And, more seriously, no one is shot in Buffalo.

APRIL: The nation pauses to mark, first, the 150th anniversary of Robert E. Lee’s surrender and then, of Abraham Lincoln’s assassination. We wonder, again, what might have been, and realize anew that even our best presidents had limitations, sometimes failed and were only human. Someone wakes up and sees that the new and growing political divide between North and South is not healthy.

And, in Buffalo, … well, you get the idea.

MAY: This year’s School Board election cements the push for reform in Buffalo as all members acknowledge the only real issue is improving the education provided to the city’s students. Interim Superintendent Donald A. Ogilvie finds his footing and says he’ll stay on as long as it takes for the board to find the right person to take on the job.

The world, seeming in 2014 to be teetering on chaos, pauses to acknowledge the 70th anniversary of Germany’s surrender in World War II. Vladimir Putin comes to his senses.

JUNE: The days leading up to the summer solstice crawl by, allowing Western New Yorkers to bask in daylight that stretches long into the evening hours. While winter sped by, the universe obligingly hit the brakes as the light and warmth returned in a cosmic acknowledgment that Western New Yorkers deserved it.

JULY: See June. Repeat.

AUGUST: Canalside starts to hit its stride with a summer of concerts and other waterfront events that draw tens of thousands of people to downtown Buffalo and that produce a collective V8 moment. If you don’t know what that is, ask someone over 50. Or Google it.

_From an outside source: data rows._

{"formula": "C6H8Cl4N4Pd", "sg": "P2_1/c", "xc": "r2SCAN+rVV10", "enthalpy of formation [eV per atom]": -0.26}
{"formula": "Ca6N3Br2Cl", "sg": "P-3m1", "xc": "r2SCAN", "enthalpy of formation [eV per atom]": -1.70}
{"formula": "Ta3W", "sg": "R-3m", "xc": "r2SCAN", "enthalpy of formation [eV per atom]": -0.03}
{"formula": "Ag2CuSnTe4", "sg": "I-42m", "xc": "r2SCAN+rVV10", "enthalpy of formation [eV per atom]": -0.11}
{"formula": "K2MnGeCl6", "sg": "P-1", "xc": "r2SCAN+U+rVV10", "enthalpy of formation [eV per atom]": -1.66}
{"formula": "NiPt2Au", "sg": "P4/mmm", "xc": "r2SCAN", "enthalpy of formation [eV per atom]": -0.05}
{"formula": "VCo3Al2", "sg": "P4/mmm", "xc": "r2SCAN", "enthalpy of formation [eV per atom]": -0.41}
{"formula": "Sr3SiP4", "sg": "Pnma", "xc": "r2SCAN", "enthalpy of formation [eV per atom]": -1.03}
{"formula": "LaMnGe3", "sg": "I4mm", "xc": "r2SCAN", "enthalpy of formation [eV per atom]": -0.44}
{"formula": "Na3MnF7", "sg": "Cm", "xc": "r2SCAN+U", "enthalpy of formation [eV per atom]": -2.81}
{"formula": "YBr4", "sg": "C2/m", "xc": "r2SCAN+rVV10", "enthalpy of formation [eV per atom]": -1.65}
{"formula": "Na2CeMgTe4", "sg": "P2/m", "xc": "r2SCAN+rVV10", "enthalpy of formation [eV per atom]": -1.21}
{"formula": "La8AgAu2", "sg": "C2/m", "xc": "r2SCAN", "enthalpy of formation [eV per atom]": -0.38}
{"formula": "CaRh2B2N", "sg": "I4/mmm", "xc": "r2SCAN", "enthalpy of formation [eV per atom]": -0.89}
{"formula": "TlBiSeS", "sg": "R3m", "xc": "r2SCAN+rVV10", "enthalpy of formation [eV per atom]": -0.50}
{"formula": "Ag3PtF8", "sg": "C222", "xc": "r2SCAN", "enthalpy of formation [eV per atom]": -1.36}
{"formula": "C17H13F5N2O2", "sg": "P-1", "xc": "r2SCAN+rVV10", "enthalpy of formation [eV per atom]": -0.40}
{"formula": "K3GdCl6", "sg": "R-3", "xc": "r2SCAN+rVV10", "enthalpy of formation [eV per atom]": -2.46}
{"formula": "CsAc2AgS4", "sg": "Cmcm", "xc": "r2SCAN+rVV10", "enthalpy of formation [eV per atom]": -1.94}
{"formula": "Pd12CuGa3", "sg": "P4/mmm", "xc": "r2SCAN", "enthalpy of formation [eV per atom]": -0.35}
{"formula": "CaPdScO4", "sg": "C2/c", "xc": "r2SCAN", "enthalpy of formation [eV per atom]": -2.46}
{"formula": "La2Pt3ZnP4", "sg": "P-4m2", "xc": "r2SCAN", "enthalpy of formation [eV per atom]": -1.06}
{"formula": "SrMn2O4", "sg": "Pbcm", "xc": "r2SCAN+U", "enthalpy of formation [eV per atom]": -2.41}
{"formula": "CuC10N2H8Cl4", "sg": "P-1", "xc": "r2SCAN+rVV10", "enthalpy of formation [eV per atom]": -0.15}
{"formula": "Mg4CoSn", "sg": "Immm", "xc": "r2SCAN", "enthalpy of formation [eV per atom]": -0.05}
{"formula": "Rb2TiSb2", "sg": "Ibam", "xc": "r2SCAN+rVV10", "enthalpy of formation [eV per atom]": -0.57}
{"formula": "Ba7Pd2Ag2", "sg": "Imm2", "xc": "r2SCAN", "enthalpy of formation [eV per atom]": -0.28}
{"formula": "Tl3Bi2InS6", "sg": "C2/m", "xc": "r2SCAN+rVV10", "enthalpy of formation [eV per atom]": -0.56}
{"formula": "Rb2BeI4", "sg": "P2_1/m", "xc": "r2SCAN+rVV10", "enthalpy of formation [eV per atom]": -1.29}
{"formula": "Mg3Rh", "sg": "P6_3cm", "xc": "r2SCAN", "enthalpy of formation [eV per atom]": -0.34}
{"formula": "Zr4Co3Zn", "sg": "Pmm2", "xc": "r2SCAN", "enthalpy of formation [eV per atom]": -0.23}
{"formula": "LaAlSn", "sg": "P-6m2", "xc": "r2SCAN", "enthalpy of formation [eV per atom]": -0.68}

Calculations on Sc5MgZn6 in Immm with DFT (r2SCAN) yield a closest Sc–Zn contact distance of 2.84 Å and a closest Mg–Zn contact distance of 2.85 Å. With r²SCAN+rVV10 shifted to the HSE06 gap, we obtain for RbBaNbS4 in P21/m, no. 11 a long-wavelength index of refraction of 2.18, an ε_∞ of 4.77, a n(589 nm) of 2.32, a long-wavelength Δn of 0.075, a double refraction for 589 nm light of 0.092 and an Abbe number V_d of 11. With DFT (r2SCAN), we obtain for Ti5In in Cmmm a V_zz(In) of 4.34 ×10²¹ V/m², an indium electric field gradient (EFG) asymmetry parameter of 0.14, an In NQCC (absolute value) of 81.0 MHz and a highest ν_NQR(In) of 13.5 MHz. Calculations on Zr4NiSi in I422, no. 97 with DFT (r2SCAN) yield a ρ × λ (worst axis) of 16.9 ×10⁻¹⁶ Ω m². With DFT (r2SCAN), we obtain for Mg4MnNb3N8 in R-3m, no. 166 a ρ × λ (worst axis) of 30.9 ×10⁻¹⁶ Ω m² and a transport spin polarization P_t of -10 %. Calculations on Co3Rh in P63/mmc, no. 194 with DFT (r2SCAN) yield a net magnetic moment μ of 1.6 Bohr magnetons per atom. With r²SCAN+rVV10, we obtain for platinum dioxide in R-3m, no. 166 a B/G ratio of 1.78, a longitudinal speed of sound of 3.94 km s⁻¹, a sound velocity v_T (shear mode) of 2.23 km s⁻¹, a mean sound speed of 2.48 km s⁻¹, a Debye temperature T_D of 325 K and a lower limit of lattice thermal conductivity of 0.90 W/mK. With DFT (r2SCAN), we obtain for RbThReN4 in P21/m, no. 11 an electron effective mass at 19° from [10−1] of 1.1 m₀, an effective electron mass in the b direction of 1.1 m₀ and an electron effective mass at 5° from [101] of 3.6 m₀. Calculations on Rb4IrSbCl12 in P4/mmm, no. 123 with r²SCAN+rVV10 yield a N(E_F) with SOC of 0.40 per eV per atom. Calculations on La5V3O7Se6 in Pmmn, no. 59 with DFT (r2SCAN) (remark: One compound that might be among its lowest competing phases, La13V7O15Se16 (space group Cmc2_1, with 102 atoms in its primitive cell), went uncalculated, so the energy above the hull may be too low) yield an energy above the convex hull of 0.0 meV/atom. With DFT (r2SCAN), we obtain for CsLaSiO4 in P21/m, no. 11 an effective electron mass in the b direction of 0.62 m₀, an effective mass of electrons at an angle of 5° to the crystallographic a axis of 0.74 m₀ and an electron effective mass at 5° from the normal to the ab plane of 0.92 m₀. Calculations on BaZrO3 in I4/mcm with DFT (r2SCAN) yield a bulk modulus B of 160 GPa.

The world somberly remembers the end of World War II, and the cataclysms that wrote a sudden end to a years-long global cataclysm. But the fighting continues.

SEPTEMBER: Here come the Buffalo Bills, off their best season in years, ready to commit football on a professional level. The season kicks off in a locally historic stadium whose days are numbered.

OCTOBER: Baby boomers have a collective panic attack on Oct. 9, the day John Lennon would have turned 75. But the worry is softened as the Rolling Stones, aging but apparently indestructible, continue to perform – even if not many people can afford the tickets. Keith Richards reveals himself as the reincarnation of Ponce de Leon.

NOVEMBER: With the 2015 election over, the first ads for the 2016 presidential election begin running. The controversy: How do we refer to Bill Clinton if Hillary is elected? Mr. President won’t work and first gentleman doesn’t seem to fit. And it’s downhill from there.

DECEMBER: It’s cold. Skaters fill the rink at Canalside. The atmosphere is festive as Buffalo comes off another banner year and builds toward 2016, when Terry and Kim Pegula’s newly purchased Major League Baseball team will take to Coca-Cola Field.

And, still, no one is shot in Buffalo.